Wednesday, November 9, 2011

PENTECOST XXII

Parable of the Talents - Annette Fortt (by kind permission of the artist) annettefortt.com.

Proper 28 The Sunday closest to November 16, RCL

 
The Gospel parable for this Sunday has entered our thinking so deeply that it has changed the meaning of a word. In Biblical times ‘talent’ was a monetary unit (distantly connected, in fact, with our word ‘dollar’). Now it means a special gift or aptitude. This change has come about largely because Matthew’s story has consistently been interpreted to refer to the special aptitudes we find in ourselves. To call them ‘talents’ or ‘gifts’ has no special resonance any more, and yet speaking in this way necessarily invokes a theological meaning. Gifts imply a giver, and who is the giver if not God? The aptitudes we have – a special talent for music or mathematics, or just as importantly, a gift for friendship – are not ours by right. Still less are they our personal accomplishments. Rather, they are blessings for which we ought to be grateful in exactly the way we are grateful for birthday or Christmas gifts from friends and family. Without these gifts, we could not make our way in the world, yet they are benefits which we have not earned, and to which we have no ‘natural’ right.

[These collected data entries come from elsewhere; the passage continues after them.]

Estimated by a model fitted to DFT

ML-r²SCAN+rVV10 predicts that GaAs(110) covered by Cu2CdSnS4(001) has a work of separation of 0.45 J/m².
ML-r²SCAN+rVV10 gives YScO3(001) covered by NaHoS2(10-14) a work of separation of 1.06 J/m².
ML-r²SCAN+rVV10 predicts that P63/mmc SrCuAs(10-10) on F-43m GaSb(100) has a work of separation of 1.24 J/m².
ML-r²SCAN+rVV10 predicts that P63/mmc Dy(0001) on Pnma GdGaO3(001) (remark: this method failed a lab check: work of separation) has a work of separation of 2.34 J/m².
ML-r²SCAN+rVV10 predicts that a film of Al(001) on Mo-terminated Mo3Si(001) (remark: this method has passed no lab check, and failed one on pairs that react) has a work of separation of 3.81 J/m².
ML-r²SCAN+rVV10 predicts that Pm-3m MgAg(110) on P6/mmm NdGa2(0001) has a work of separation of 1.89 J/m².
ML-r²SCAN+rVV10 predicts that a film of Mo(110) on ZnF2(100) (remark: this method has passed no lab check, and failed one on pairs that react) has a work of separation of 1.66 J/m².
ML-r²SCAN+rVV10 gives CoAl(110) on SiC(10−10) (4H structure) (remark: this method failed its lab check) a work of separation of 2.97 J/m².
ML-r²SCAN+rVV10 predicts that InTe(111) covered by Hf5Te4(100) has a work of separation of 0.86 J/m².
ML-r²SCAN+rVV10 predicts that Zr2N2S(0001) covered by SrAg5(0001) (remark: this method failed a lab check: work of separation) has a work of separation of 1.17 J/m².
ML-r²SCAN+rVV10 predicts that Fd-3m YNi2(100) on Pnma Ni3B(011) has a work of separation of 3.74 J/m².
ML-r²SCAN+rVV10 gives Cu2CdGeSe4(103) covered by TiPtGe(110) a work of separation of 1.79 J/m².
ML-r²SCAN+rVV10 gives KO(010) covered by hexagonal NbN(10-12) (remark: this method failed a lab check: work of separation) a work of separation of 3.62 J/m².
ML-r²SCAN+rVV10 gives Mn5Ge3(10-10) covered by Co2Si(001) a work of separation of 3.14 J/m².
ML-r²SCAN+rVV10 predicts that SiO2(110) (I-42d) covered by Cu(110) (remark: this method failed a lab check: work of separation) has a work of separation of 1.48 J/m².
ML-r²SCAN+rVV10 gives Ca4Sb2O(001) covered by AuBr(001) a work of separation of 0.32 J/m².
ML-r²SCAN+rVV10 gives R-3c LaCuO3(01-12) on P63mc PbI2(0001) [4H polytype] (remark: this method failed a lab check: work of separation) a work of separation of 0.36 J/m².
ML-r²SCAN+rVV10 gives Cmce P(010) on P42/mnm NiF2(110) a work of separation of 0.32 J/m².
ML-r²SCAN+rVV10 gives Ni3Si(111) covered by YbPd(111) a work of separation of 3.23 J/m².
ML-r²SCAN+rVV10 gives BaHI(001) covered by TlErS2(0001) a work of separation of 0.14 J/m².
ML-r²SCAN+rVV10 predicts that LiGa(111) covered by Cu(100) has a work of separation of 1.71 J/m².
ML-r²SCAN+rVV10 predicts that Cmce BaB2Se6(001) on Fm-3m NaCl(100) has a work of separation of 0.19 J/m².
ML-r²SCAN+rVV10 gives ZrPtGe(001) covered by HfTe5(010) a work of separation of 1.03 J/m².
ML-r²SCAN+rVV10 gives FeNi3(100) covered by V3Sb(111) a work of separation of 4.5 J/m².
ML-r²SCAN+rVV10 gives ZnF2(110) covered by KBr(100) a work of separation of 0.39 J/m².
ML-r²SCAN+rVV10 predicts that Cu2CdSnS4(001) covered by Cu3VSe4(100) has a work of separation of 0.87 J/m².
ML-r²SCAN+rVV10 gives I4/mmm In(101) on Fd-3m LiGa(110) a work of separation of 1.07 J/m².
ML-r²SCAN+rVV10 predicts that BeSiN2(100) covered by Hf2S(0001) (remark: this method failed a lab check: work of separation) has a work of separation of 3.34 J/m².
ML-r²SCAN+rVV10 gives NiGe(101) covered by CaAg(001) a work of separation of 2.13 J/m².
ML-r²SCAN+rVV10 predicts that ZnCN2(110) covered by CsPbF3(110) has a work of separation of 0.56 J/m².
ML-r²SCAN+rVV10 gives ZrSi2(001) covered by TiAl3(112) a work of separation of 2.73 J/m².
ML-r²SCAN+rVV10 gives tetragonal MoO2(001) covered by HoRh(110) a work of separation of 3.01 J/m².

The parable Jesus tells goes beyond this important observation, however. Gifts bring responsibilities, notably the responsibility to use them well. And this, the parable reminds us, implies risk. To use your gifts to the maximum, you have to take a chance. The cautious servant who buried the talent  was ‘risk averse’, understandably so, given the severity of the master who gave it to him. Nevertheless, however understandable his attitude may be, it brought him to judgment. Life is a gift that we waste to our eternal cost.

The message seems clear. Each of us must make an accurate assessment of the gifts we have been given, and launch out on paths that make the most of these. Of course, there is no guarantee that doing so will bring success as the world understands it, but for the Christian this does not mean that we are left stumbling in the dark. One the contrary, Paul tells the Thessalonians in this week’s Epistle, ‘You are not in darkness; you are all children of light’. This is not because they know what the future holds, but because by following Christ they have ‘put on the breastplate of faith and love, and for a helmet the hope of salvation’.